> ASSIGNMENT: Going by the post about video black levels, what number are the luma and chroma levels at when MJPEG is set to its highest quality level?

> READING PASSAGE:
I just got done reading this: http://www.signvideo.com/dv-black-levels-d...eg-2-part-1.htm
One recommendation is not to use software to adjust the black levels. I don't have a proc amp nor do I know anybody who does. I am tempted to go the filter route though because, well, I want to be done with my project, lol.
Is there a Vdub filter that can change the black level downward at the edit step so that the resulting video shown on TV will look normal?
I'm also at a loss on how an mpeg2 encoder can influence brightness though I do notice some settings when I used MJPEG that had sliders for luminance and chroma quality.
I do notice that as you lower the quality factor down in MJPEG, the Luma and chroma levels increase. They are all at "0" at the highest quality level of "20". I'm taking it that mpeg2 has something similar to brightness settings as MJPEG does
I have read not long ago that luminance and brightness are not the same, so maybe luma is responsible or maybe it's not? I'll have to get back on that one. This is getting confusing. I thought luma was the black and white channel "(Y)" and was related to brightness?
I have left MJPEG because I have noticed that re-encoding to MJPEG a second time, forget it. Not only do you get the fuzzies but you also get this posterized, moving, effect with solid colors, like non-textured with walls. It's pretty gross looking actually.

> MATERIAL SHOWN:
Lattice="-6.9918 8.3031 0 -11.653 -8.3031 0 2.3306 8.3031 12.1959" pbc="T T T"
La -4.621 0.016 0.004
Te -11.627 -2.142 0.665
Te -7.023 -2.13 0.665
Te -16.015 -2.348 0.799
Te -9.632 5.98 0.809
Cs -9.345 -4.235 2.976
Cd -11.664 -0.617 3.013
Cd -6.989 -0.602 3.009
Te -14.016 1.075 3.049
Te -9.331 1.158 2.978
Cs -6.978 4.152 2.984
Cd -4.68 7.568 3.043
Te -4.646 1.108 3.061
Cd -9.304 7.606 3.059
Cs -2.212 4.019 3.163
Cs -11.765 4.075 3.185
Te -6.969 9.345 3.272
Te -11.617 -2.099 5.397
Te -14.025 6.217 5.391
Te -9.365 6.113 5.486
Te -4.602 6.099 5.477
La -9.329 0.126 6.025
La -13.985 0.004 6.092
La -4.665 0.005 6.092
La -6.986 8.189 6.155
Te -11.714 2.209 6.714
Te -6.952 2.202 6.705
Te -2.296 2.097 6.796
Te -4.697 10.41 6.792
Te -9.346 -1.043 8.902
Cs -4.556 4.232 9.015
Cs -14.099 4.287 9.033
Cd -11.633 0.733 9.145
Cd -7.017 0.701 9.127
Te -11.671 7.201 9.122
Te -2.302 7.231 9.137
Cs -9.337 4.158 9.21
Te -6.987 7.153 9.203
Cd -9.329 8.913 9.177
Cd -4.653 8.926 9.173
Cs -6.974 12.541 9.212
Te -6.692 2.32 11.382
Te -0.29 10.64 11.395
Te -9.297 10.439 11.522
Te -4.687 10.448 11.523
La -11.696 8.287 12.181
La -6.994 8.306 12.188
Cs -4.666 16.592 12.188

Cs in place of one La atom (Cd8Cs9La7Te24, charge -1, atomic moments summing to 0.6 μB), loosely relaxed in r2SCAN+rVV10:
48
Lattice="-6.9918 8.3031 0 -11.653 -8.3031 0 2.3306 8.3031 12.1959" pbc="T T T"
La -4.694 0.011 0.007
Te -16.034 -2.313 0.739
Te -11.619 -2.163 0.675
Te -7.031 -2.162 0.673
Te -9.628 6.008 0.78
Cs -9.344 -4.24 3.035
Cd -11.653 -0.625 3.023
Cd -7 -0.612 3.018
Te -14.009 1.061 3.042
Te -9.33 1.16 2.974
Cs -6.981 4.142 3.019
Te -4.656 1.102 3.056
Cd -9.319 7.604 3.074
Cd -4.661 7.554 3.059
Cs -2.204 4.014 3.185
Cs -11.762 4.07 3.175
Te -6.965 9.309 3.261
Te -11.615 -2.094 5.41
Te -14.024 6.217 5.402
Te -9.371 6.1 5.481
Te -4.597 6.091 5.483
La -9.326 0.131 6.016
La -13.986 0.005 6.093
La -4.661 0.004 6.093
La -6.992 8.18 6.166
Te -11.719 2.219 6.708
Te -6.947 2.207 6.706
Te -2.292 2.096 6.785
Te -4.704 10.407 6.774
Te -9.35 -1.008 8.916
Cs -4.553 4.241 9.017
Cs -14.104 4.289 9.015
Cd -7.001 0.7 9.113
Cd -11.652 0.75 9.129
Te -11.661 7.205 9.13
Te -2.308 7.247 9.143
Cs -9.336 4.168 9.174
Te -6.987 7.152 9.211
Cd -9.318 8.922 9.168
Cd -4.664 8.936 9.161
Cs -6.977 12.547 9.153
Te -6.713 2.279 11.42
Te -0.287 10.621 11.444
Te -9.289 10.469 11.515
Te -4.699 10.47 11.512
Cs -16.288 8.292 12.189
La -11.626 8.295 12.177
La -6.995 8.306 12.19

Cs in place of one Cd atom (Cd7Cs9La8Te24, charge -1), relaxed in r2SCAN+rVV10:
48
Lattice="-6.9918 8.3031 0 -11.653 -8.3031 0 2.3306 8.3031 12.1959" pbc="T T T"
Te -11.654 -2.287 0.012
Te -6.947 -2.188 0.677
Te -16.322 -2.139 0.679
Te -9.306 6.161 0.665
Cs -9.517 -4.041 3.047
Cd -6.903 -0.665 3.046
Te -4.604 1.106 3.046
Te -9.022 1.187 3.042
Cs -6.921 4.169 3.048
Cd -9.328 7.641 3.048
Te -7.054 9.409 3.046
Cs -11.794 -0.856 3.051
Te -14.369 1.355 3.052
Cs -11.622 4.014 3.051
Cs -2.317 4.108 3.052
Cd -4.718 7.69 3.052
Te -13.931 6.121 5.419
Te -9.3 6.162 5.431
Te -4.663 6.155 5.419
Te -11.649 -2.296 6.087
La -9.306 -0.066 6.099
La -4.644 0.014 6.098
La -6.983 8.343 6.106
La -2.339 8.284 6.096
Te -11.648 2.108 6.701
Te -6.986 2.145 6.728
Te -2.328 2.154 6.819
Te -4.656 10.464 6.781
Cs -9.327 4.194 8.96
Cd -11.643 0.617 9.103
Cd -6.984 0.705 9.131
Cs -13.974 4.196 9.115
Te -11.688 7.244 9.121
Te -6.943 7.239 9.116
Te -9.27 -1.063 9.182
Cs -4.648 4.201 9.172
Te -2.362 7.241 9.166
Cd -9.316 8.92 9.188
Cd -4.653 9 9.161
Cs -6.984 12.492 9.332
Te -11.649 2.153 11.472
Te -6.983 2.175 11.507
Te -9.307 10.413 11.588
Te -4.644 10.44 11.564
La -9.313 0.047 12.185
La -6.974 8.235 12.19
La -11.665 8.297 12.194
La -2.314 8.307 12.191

==

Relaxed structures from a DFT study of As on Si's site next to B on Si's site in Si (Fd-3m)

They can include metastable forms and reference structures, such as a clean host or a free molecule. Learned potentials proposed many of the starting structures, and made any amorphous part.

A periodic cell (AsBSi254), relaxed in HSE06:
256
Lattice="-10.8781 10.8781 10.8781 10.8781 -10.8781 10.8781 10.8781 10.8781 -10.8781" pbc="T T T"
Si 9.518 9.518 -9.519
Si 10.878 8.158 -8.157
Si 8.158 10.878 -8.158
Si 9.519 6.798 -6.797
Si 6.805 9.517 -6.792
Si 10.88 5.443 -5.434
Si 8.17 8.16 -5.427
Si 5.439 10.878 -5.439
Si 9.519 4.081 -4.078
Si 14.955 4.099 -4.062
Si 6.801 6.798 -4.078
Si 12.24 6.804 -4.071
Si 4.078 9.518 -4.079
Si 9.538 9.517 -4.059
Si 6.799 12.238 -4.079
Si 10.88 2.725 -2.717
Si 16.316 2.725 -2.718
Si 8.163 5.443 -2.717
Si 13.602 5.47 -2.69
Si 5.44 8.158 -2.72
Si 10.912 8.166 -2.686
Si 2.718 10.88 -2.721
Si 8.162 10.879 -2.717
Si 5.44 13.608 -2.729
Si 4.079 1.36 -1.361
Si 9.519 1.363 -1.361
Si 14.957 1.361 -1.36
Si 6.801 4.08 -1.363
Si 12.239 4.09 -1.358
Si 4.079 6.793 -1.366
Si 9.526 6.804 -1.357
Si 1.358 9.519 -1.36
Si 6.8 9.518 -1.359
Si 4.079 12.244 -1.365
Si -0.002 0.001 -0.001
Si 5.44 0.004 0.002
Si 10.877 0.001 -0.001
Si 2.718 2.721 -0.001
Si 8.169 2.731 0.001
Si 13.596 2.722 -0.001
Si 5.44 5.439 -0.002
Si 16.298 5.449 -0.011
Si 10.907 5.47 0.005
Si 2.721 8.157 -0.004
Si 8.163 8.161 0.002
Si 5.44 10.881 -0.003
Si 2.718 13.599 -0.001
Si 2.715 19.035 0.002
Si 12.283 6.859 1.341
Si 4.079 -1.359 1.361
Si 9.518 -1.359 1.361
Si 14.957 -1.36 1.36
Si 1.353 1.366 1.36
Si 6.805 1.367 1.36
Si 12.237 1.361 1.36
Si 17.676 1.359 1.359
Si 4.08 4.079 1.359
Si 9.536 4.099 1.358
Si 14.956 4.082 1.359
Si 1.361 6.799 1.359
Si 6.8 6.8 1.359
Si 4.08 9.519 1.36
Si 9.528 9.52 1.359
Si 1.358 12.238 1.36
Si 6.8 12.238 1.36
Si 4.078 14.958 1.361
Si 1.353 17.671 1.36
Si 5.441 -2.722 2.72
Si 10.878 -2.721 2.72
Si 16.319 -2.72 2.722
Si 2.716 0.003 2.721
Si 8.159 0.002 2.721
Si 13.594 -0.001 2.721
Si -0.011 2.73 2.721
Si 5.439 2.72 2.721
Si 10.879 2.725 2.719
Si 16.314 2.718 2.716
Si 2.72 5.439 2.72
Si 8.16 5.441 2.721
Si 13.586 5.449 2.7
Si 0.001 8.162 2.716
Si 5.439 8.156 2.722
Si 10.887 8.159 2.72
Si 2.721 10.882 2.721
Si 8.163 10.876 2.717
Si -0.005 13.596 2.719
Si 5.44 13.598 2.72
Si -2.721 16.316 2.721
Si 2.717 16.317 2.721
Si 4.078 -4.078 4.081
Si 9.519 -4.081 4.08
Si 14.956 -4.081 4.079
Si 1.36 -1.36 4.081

> TASK ANSWER: 0